Random Sampling High Dimensional Model Representation Gaussian Process Regression (RS-HDMR-GPR) for representing multidimensional functions with machine-learned lower-dimensional terms allowing insight with a general method
This method provides a general tool for representing multidimensional functions and gaining insight into variable importance, which could benefit researchers working with complex, high-dimensional data across various scientific and financial domains.
This paper introduces RS-HDMR-GPR, a Python implementation for representing multivariate functions using lower-dimensional terms. It aims to recover functional dependencies from sparse data, impute missing values, and prune HDMR terms, demonstrating its capabilities on synthetic functions, molecular potential energy surfaces, kinetic energy densities of materials, and financial market data.

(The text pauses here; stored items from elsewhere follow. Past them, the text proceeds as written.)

A Ga atom occupying a Hf lattice site in ordered Hf0.5Zr0.5O2 in Pc, monoclinic (overall spin moment 0 μB when the defect charge is -1, 1 μB when it is -2) was studied in r2SCAN (remark: one charge is never the lowest (negative U); one charge would lose its carrier to a band; from an extrapolated curve; such values missed their lab check), where its relaxation energy (charge -2, from the geometry of charge -1) equals 0.95 eV and its Huang Rhys factor (charge -2, from the geometry of charge -1) equals 30.
Within HSE06, an Ir atom occupying a Si lattice site in β-silicon nitride (overall spin moment 0 μB when the defect charge is -3, 1 μB when it is -4) (remark: an unsure charge correction; such values missed their lab check) is found to have a relaxation energy (charge -3, from the geometry of charge -4) of 1.16 eV, a Huang Rhys factor (charge -3, from the geometry of charge -4) of 38, an effective phonon energy (charge -3, along the -3/-4 configuration coordinate) of 26 meV, a relaxation energy (charge -4, from the geometry of charge -3) of 1.11 eV, a Huang Rhys factor (charge -4, from the geometry of charge -3) of 35 and an effective phonon energy (charge -4, along the -3/-4 configuration coordinate) of 27 meV.
Within r2SCAN, a vacancy of O in α-Al2O3 in R-3c (net spin 1 μB at charge +1 and 0 μB at charge 0) (remark: such values missed their lab check) is found to have a relaxation energy (charge +1, from the geometry of charge 0) of 1.64 eV, a Huang Rhys factor (charge +1, from the geometry of charge 0) of 26, an effective phonon energy (charge +1, along the +1/0 configuration coordinate) of 55 meV, a relaxation energy (charge 0, from the geometry of charge +1) of 1.58 eV, a Huang Rhys factor (charge 0, from the geometry of charge +1) of 26 and an effective phonon energy (charge 0, along the +1/0 configuration coordinate) of 54 meV.
A vacancy on the Si sublattice in alpha-quartz silica in P3_221, trigonal (net magnetization 1 μB (q = -1), 0 μB (q = -2), metastable geometry for q = -2) was studied in HSE06 (remark: one charge is never the lowest (negative U); such values missed their lab check), where its relaxation energy (charge -1, from the geometry of charge -2) equals 1.28 eV and its relaxation energy (charge -2, from the geometry of charge -1) equals 1.51 eV.
A vacancy on the N sublattice in disilicon dinitride oxide (Si2N2O) in Cmc2_1, orthorhombic (overall spin moment 0 μB when the defect charge is +3, 1 μB when it is +2) was studied in r2SCAN (remark: the same atoms are lower as another defect; one charge is never the lowest (negative U); from an extrapolated curve; such values missed their lab check), where its relaxation energy (charge +3, from the geometry of charge +2) equals 1.69 eV.
A Cl atom occupying a C lattice site in 4H-silicon carbide (h configuration on the C sublattice, M(q = +2) = 1 μ_B, M(q = +1) = 0 μ_B) was studied in HSE06 (remark: the spin is unsure; such values missed their lab check), where its relaxation energy (charge +2, from the geometry of charge +1) equals 0.44 eV, its Huang Rhys factor (charge +2, from the geometry of charge +1) equals 7.1, its effective phonon energy (charge +2, along the +2/+1 configuration coordinate) equals 56 meV, its relaxation energy (charge +1, from the geometry of charge +2) equals 0.30 eV, its Huang Rhys factor (charge +1, from the geometry of charge +2) equals 4.6 and its effective phonon energy (charge +1, along the +2/+1 configuration coordinate) equals 54 meV.
Within DD-r2SCAN, an interstitial H atom in germanium (Ge) (overall spin moment 0 μB when the defect charge is +1, 1 μB when it is 0) (remark: one charge is never the lowest (negative U); depends on the cell's size; such values missed their lab check) is found to have a relaxation energy (charge +1, from the geometry of charge 0) of 0.02 eV, a Huang Rhys factor (charge +1, from the geometry of charge 0) of 1.1, an effective phonon energy (charge +1, along the +1/0 configuration coordinate) of 17 meV, a relaxation energy (charge 0, from the geometry of charge +1) of 0.01 eV, a Huang Rhys factor (charge 0, from the geometry of charge +1) of 0.87 and an effective phonon energy (charge 0, along the +1/0 configuration coordinate) of 13 meV.
Within DD-r2SCAN, a Zr atom occupying a Hf lattice site in monoclinic hafnium oxide in P2_1/c, monoclinic (overall spin moment 0 μB when the defect charge is 0, 1 μB when it is -1) (remark: from an extrapolated curve; such values missed their lab check) is found to have a relaxation energy (charge -1, from the geometry of charge 0) of 0.81 eV and a Huang Rhys factor (charge -1, from the geometry of charge 0) of 17.
Within r2SCAN, an Al atom occupying a Ga lattice site next to a vacancy on the O sublattice in IGZO (InGaZnO4) in P2/m, monoclinic (no cation disorder, O site with first shell of 1 Ga + 3 In at mean distance 2.15 Å, net spin moment 0 μB in charge state +2 and 1 μB in charge state +1) (remark: one charge is never the lowest (negative U); the pair isn't bound at some charges; one charge would lose its carrier to a band; from an extrapolated curve; such values missed their lab check) is found to have a relaxation energy (charge +1, from the geometry of charge +2) of 0.59 eV and a Huang Rhys factor (charge +1, from the geometry of charge +2) of 23.
A Ga-on-N antisite defect in gallium nitride (GaN) (overall spin moment 2 μB when the defect charge is +2, 3 μB when it is +1) was studied in HISS (remark: such values missed their lab check), where its relaxation energy (charge +2, from the geometry of charge +1) equals 0.73 eV, its Huang Rhys factor (charge +2, from the geometry of charge +1) equals 27, its effective phonon energy (charge +2, along the +2/+1 configuration coordinate) equals 23 meV, its relaxation energy (charge +1, from the geometry of charge +2) equals 0.91 eV, its Huang Rhys factor (charge +1, from the geometry of charge +2) equals 26 and its effective phonon energy (charge +1, along the +2/+1 configuration coordinate) equals 31 meV.
B on Si's site next to interstitial Ni in diamond cubic Si in Fd-3m (net spin 1 μB at charge 0 and 0 μB at charge -1) was studied in r2SCAN (remark: from an extrapolated curve; such values missed their lab check), where its relaxation energy (charge 0, from the geometry of charge -1) equals 0.17 eV.
A vacancy on the Ga sublattice in beta-gallium oxide in C2/m, monoclinic (at the Ga site with 4 O neighbors (average distance 1.84 Å), spin moment 1 μB in the -2 charge state and 0 μB in the -3 charge state, with the -2 charge state in a metastable structure) was studied in HISS (remark: one charge is never the lowest (negative U); such values missed their lab check), where its relaxation energy (charge -2, from the geometry of charge -3) equals 1.37 eV, its Huang Rhys factor (charge -2, from the geometry of charge -3) equals 40, its effective phonon energy (charge -2, along the -2/-3 configuration coordinate) equals 30 meV, its relaxation energy (charge -3, from the geometry of charge -2) equals 1.59 eV, its Huang Rhys factor (charge -3, from the geometry of charge -2) equals 40 and its effective phonon energy (charge -3, along the -2/-3 configuration coordinate) equals 36 meV.
Se on Si's site in zinc-blende SiGe in F-43m (an ordered alloy, net spin 1 μB at charge +1 and 0 μB at charge 0) was studied in HISS (remark: such values missed their lab check), where its relaxation energy (charge +1, from the geometry of charge 0) equals 0.03 eV, its Huang Rhys factor (charge +1, from the geometry of charge 0) equals 0.91, its effective phonon energy (charge +1, along the +1/0 configuration coordinate) equals 28 meV, its relaxation energy (charge 0, from the geometry of charge +1) equals 0.03 eV, its Huang Rhys factor (charge 0, from the geometry of charge +1) equals 0.90 and its effective phonon energy (charge 0, along the +1/0 configuration coordinate) equals 28 meV.
A vacancy on the Si sublattice in hafnon (hafnium silicate) (overall spin moment 2 μB when the defect charge is -2, 1 μB when it is -3) was studied in DD-r2SCAN (remark: one charge is never the lowest (negative U); the spin is unsure; such values missed their lab check), where its relaxation energy (charge -2, from the geometry of charge -3) equals 1.69 eV, its Huang Rhys factor (charge -2, from the geometry of charge -3) equals 60, its effective phonon energy (charge -2, along the -2/-3 configuration coordinate) equals 24 meV, its relaxation energy (charge -3, from the geometry of charge -2) equals 1.71 eV, its Huang Rhys factor (charge -3, from the geometry of charge -2) equals 61 and its effective phonon energy (charge -3, along the -2/-3 configuration coordinate) equals 24 meV.
An interstitial Ta atom in 1T-hafnium disulfide was studied in r2SCAN+rVV10 with HSE06 band edges (remark: a lower state may be missing; unreliable, as a larger cell changes the relaxation energy greatly), where its relaxation energy (hole capture at charge +2) equals 0.33 eV.
An interstitial Mo atom in ordered InAs0.25P0.75 in P-43m, cubic (ordered alloy) was studied in DD-RSH-CAM (remark: a lower state may be missing; unreliable, as a larger cell changes the relaxation energy greatly; this method missed its lab check on levels), where its relaxation energy (electron capture at charge +3) equals 0.16 eV and its mean phonon energy (electron capture at charge +3) equals 19 meV.
A vacancy on the Al sublattice in aluminum nitride (AlN) (overall spin moment 2 μB when the defect charge is +1, 3 μB when it is 0) was studied in HISS (remark: may be a broken-symmetry spin state; such values missed their lab check), where its relaxation energy (charge +1, from the geometry of charge 0) equals 0.77 eV, its Huang Rhys factor (charge +1, from the geometry of charge 0) equals 11, its effective phonon energy (charge +1, along the +1/0 configuration coordinate) equals 63 meV, its relaxation energy (charge 0, from the geometry of charge +1) equals 0.59 eV, its Huang Rhys factor (charge 0, from the geometry of charge +1) equals 8.1 and its effective phonon energy (charge 0, along the +1/0 configuration coordinate) equals 62 meV.
Substitutional Mo in carbon (C) in Fd-3m, cubic (overall spin moment 1 μB when the defect charge is +1, 2 μB when it is 0) was studied in r2SCAN (remark: such values missed their lab check), where its relaxation energy (charge +1, from the geometry of charge 0) equals 0.08 eV, its Huang Rhys factor (charge +1, from the geometry of charge 0) equals 1.3, its effective phonon energy (charge +1, along the +1/0 configuration coordinate) equals 60 meV, its relaxation energy (charge 0, from the geometry of charge +1) equals 0.13 eV, its Huang Rhys factor (charge 0, from the geometry of charge +1) equals 1.7 and its effective phonon energy (charge 0, along the +1/0 configuration coordinate) equals 76 meV.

We present a Python implementation for RS-HDMR-GPR (Random Sampling High Dimensional Model Representation Gaussian Process Regression). The method builds representations of multivariate functions with lower-dimensional terms, either as an expansion over orders of coupling or using terms of only a given dimensionality. This facilitates, in particular, recovering functional dependence from sparse data. The code also allows for imputation of missing values of the variables and for a significant pruning of the useful number of HDMR terms. The code can also be used for estimating relative importance of different combinations of input variables, thereby adding an element of insight to a general machine learning method. The capabilities of this regression tool are demonstrated on test cases involving synthetic analytic functions, the potential energy surface of the water molecule, kinetic energy densities of materials (crystalline magnesium, aluminum, and silicon), and financial market data.